Since there is no official standard, my answer is inevitable, opinionated.
ANSWER
I suggest using a description based on the repr() of a Series because each dataframe can be described as a collection of series. It should also be based on the pandas docstring guide for developers.
def myfun(input):
""" Does a thing.
Parameters
----------
input : pandas.DataFrame
Index:
RangeIndex
Columns:
Name: Date, dtype: datetime64[ns]
Name: Integer, dtype: int64
Name: Float, dtype: float64
Name: Object, dtype: object
"""
Example dataframe:
data = [[pd.Timestamp(2020, 1, 1), 1, 1.1, "A"],
[pd.Timestamp(2020, 1, 2), 2, 2.2, "B"]]
input = pd.DataFrame.from_records(data=data, columns=['Date', 'Integer', 'Float', 'Object'])
Output:
Date Integer Float Object
0 2020-01-01 1 1.1 A
1 2020-01-02 2 2.2 B
GENERAL DEFINITION
<dataframe name>: pandas.DataFrame
Index:
<__repr__ of Index>
<Optional: Description of index data>
Columns:
<last line of __repr__ of pd.Series object of first column>
<Optional: Description of column data>
...
<last line of __repr__ of pd.Series object of last column>
<Optional: Description of column data>
EXPLANATION
There is a detailed discussion of how table data can be standardized. From this discussion, standards such as ISO/IEC 11179, the JSON Table Schema and the W3C Tabular Data Model emerged. However, they are not perfect for describing a dataframe in a docstring. For example, you need to consider relationships with other tables, which is important for database applications, but not for Pandas dataframes.
My proposed repr-based approach has several advantages:
- It respects the opinion of the core developers of Pandas. The repr was what we should see about the object.
- It is efficient. Let's face it, documentation is difficult. Automation is very simple with this approach. An example can be found below.
- It is evolving. If the repr ever changes, the docstring also changes.
- It is expandable. If you like to include additional meta data, the dataframe object has many more attributes that you can include.

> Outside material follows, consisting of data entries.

First-principles data

Ni4ZrScB4C2 [P4mm], spin-orbit: if heavy
functional: anisotropic Eliashberg theory in r2SCAN
superconducting temperature by anisotropic Eliashberg theory in r2SCAN, with any correction for spin-orbit coupling: 8.1 K

Mn5Si3-type Ti5Si3, spin-orbit: if heavy
functional: anisotropic Eliashberg theory in r2SCAN
superconducting temperature by anisotropic Eliashberg theory in r2SCAN, with any correction for spin-orbit coupling: 0.0 K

compound, space group, system, theory, result, expt.
MoReSe4, -, "free-standing 2D crystal, ΔL/L0 = +1.6% along the in-plane direction orthogonal to a shortest lattice vector, other dimensions clamped", GGA-PBE, mean nearest-neighbour distance 2.527 angstrom; out-of-plane distance between the outermost atoms 3.552 angstrom; shortest Mo–neighbor distance in the first coordination shell 2.538 angstrom; d_max from Mo to its first coordination shell 2.622 angstrom, -
cubic Ag2O, #224, -, LDA, lowest optical-branch frequency at the BZ center (negative for an imaginary mode) 32.03 cm^-1, -
BiSbSe3, #160, -, vdW-DF-cx, calculated bandgap energy 0.00 eV, -
Mn2NCl, #156, -, PET-OMat-S (machine-learned potential), incompressibility 117 GPa, -
Sc6Cr2CN, Fm-3m, -, GGA-PBE, formation enthalpy -0.32 eV per atom, -
VN, #194, -, PET-OMAD-S (machine-learned potential), volume per atom 8.4 Å3/atom, VN (Fm-3m): volume 8.77 Å³/atom (diffraction)
Hf3TiO8, #121, -, GGA-PBE, formation enthalpy -3.31 eV per atom, -
InVCSn, #156, at 2 GPa, GGA-PBE, volume per atom 19.3 Å3/atom, -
First-principles data

CdHg2SeTe2 (P3m1), +1.8% shear strain between [1-100] and [11-20] / Stillinger-Weber (force field) (remark: without LO-TO splitting) / highest phonon wavenumber at q = 0 (without LO–TO splitting): 238 cm^-1
η-InCu$_2$ (P6$_3$/mmc) / PBE / E$_{form}$: 0.1 eV per atom [experimental value: formation enthalpy = -24 kJ/mol (η)]
HgCd$_5$S$_6$ (Cm), (001) biaxial strain, ε = +1.5% / PET-OMat-S+D3(BJ) (machine-learned potential) / strain-induced change in total energy: 3.300 meV atom⁻¹ / mean in-plane stress (negative in compression): 1.380 GPa
SnGe$_4$Si (C2) / GFN1-xTB (tight binding) / volume: 22 Å³ per atom
Au$_2$AsPO$_8$ (C2), (001) biaxial strain, ε = +0.5% / SevenNet-l3i5 (machine-learned potential) / volume: 16 Å³ per atom
SnSe2 (Pa-3) / PET-OMat-S (machine-learned potential) (remark: doubtful: the cell is unstable against strain in DFT) / B$_0$: 55 GPa
NbVS$_4$, sheet / PBEsol (remark: doubtful: it includes the strain energy of another functional's geometry) / E$_{form}$: -1.0 eV per atom
BiMn$_2$CuSe$_4$ (Cm) / PBEsol / E$_{form}$: -0.2 eV per atom
Mn2AsBr (P3m1), at a pressure of 4 GPa / LDA / magnetization M: 0.0 Bohr magnetons per atom
MoNbN$_2$ (P$\bar{6}$m2) / SevenNet-0 (machine-learned potential) / c$_{44}$: 56.91 GPa
galena (lead sulfide) (Fm$\bar{3}$m), (001) biaxial strain, ε = +0.5% / HSE06@PBE / calculated minimum direct energy gap: 0.889 eV [experimental value: unstrained PbS (rocksalt, Fm-3m): smallest direct gap = 0.41 eV (300 K, direct)]
Sc3AlN4 (R-3m) / HSE06+D3(BJ) / calculated minimum direct energy gap: 2.665 eV
Sr2HfSnO6 (Fm-3m) / MACE-MPA-0 (machine-learned potential) (remark: without LO-TO splitting) / highest phonon wavenumber at q = 0 (without LO–TO splitting): 789 cm^-1
GaGeInO$_4$ (R3m) / B3LYP / calculated VBM–CBM gap: 2.4 eV
ordered Ge$_{0.1}$Si$_{0.9}$ (R3m) / PBE / direction-averaged hole mass m$_h$ (harmonic mean): 0.208 m_0
HfNb5N6 (C2/m) / PBE / volume: 11 Å³ per atom
In2SeS, sheet / r²SCAN / calculated minimum direct energy gap: 2.145 eV
In$_3$GaAs$_3$Bi (Amm2) / MACE-MPA-0 (machine-learned potential) / lowest zone-centre optic mode frequency (negative when imaginary): 25.45 cm^-1
Ni$_3$Mn$_2$Fe (P4mm) / vdW-DF / magnetization M: 0.9 Bohr magnetons per atom
ordered Sn$_{0.5}$Si$_{0.5}$O$_2$ (Ima2) / HSE06@PBE / calculated minimum direct energy gap: 4.317 eV
Cd$_5$MgS$_3$Se$_3$ (P3m1), (0001) biaxial strain, ε = -1.5% / PBE / strain-induced change in total energy: 3.623 meV atom⁻¹ / mean in-plane stress (negative in compression): -1.288 GPa
Cd$_3$SeTe$_2$ (P$\bar{3}$m1), under 1 GPa / PBE / electronic DOS in a window of about ±0.2 eV centered on the Fermi energy: 0.334 states/eV per atom
ordered AgGaSe$_{0.5}$Te$_{1.5}$ (Fmm2) / PBEsol / volume: 24 Å³ per atom
ordered Mg$_{0.5}$Zn$_{0.5}$GeO$_3$ (R3) / r²SCAN / m$_e$*: 0.30 m_0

Example of an automatically generated docstring with additional meta data:
df = input.copy()
df = df.set_index('Date')
docstring = 'Index:\n'
docstring = docstring + f' {df.index}\n'
docstring = docstring + 'Columns:\n'
for col in df.columns:
docstring = docstring + f' Name: {df[col].name}, dtype={df[col].dtype}, nullable: {df[col].hasnans}\n'
Output:
Index:
DatetimeIndex(['2020-01-01', '2020-01-02'], dtype='datetime64[ns]', name='Date', freq=None)
Columns:
Name: Integer, dtype=int64, nullable: False
Name: Float, dtype=float64, nullable: False
Name: Object, dtype=object, nullable: False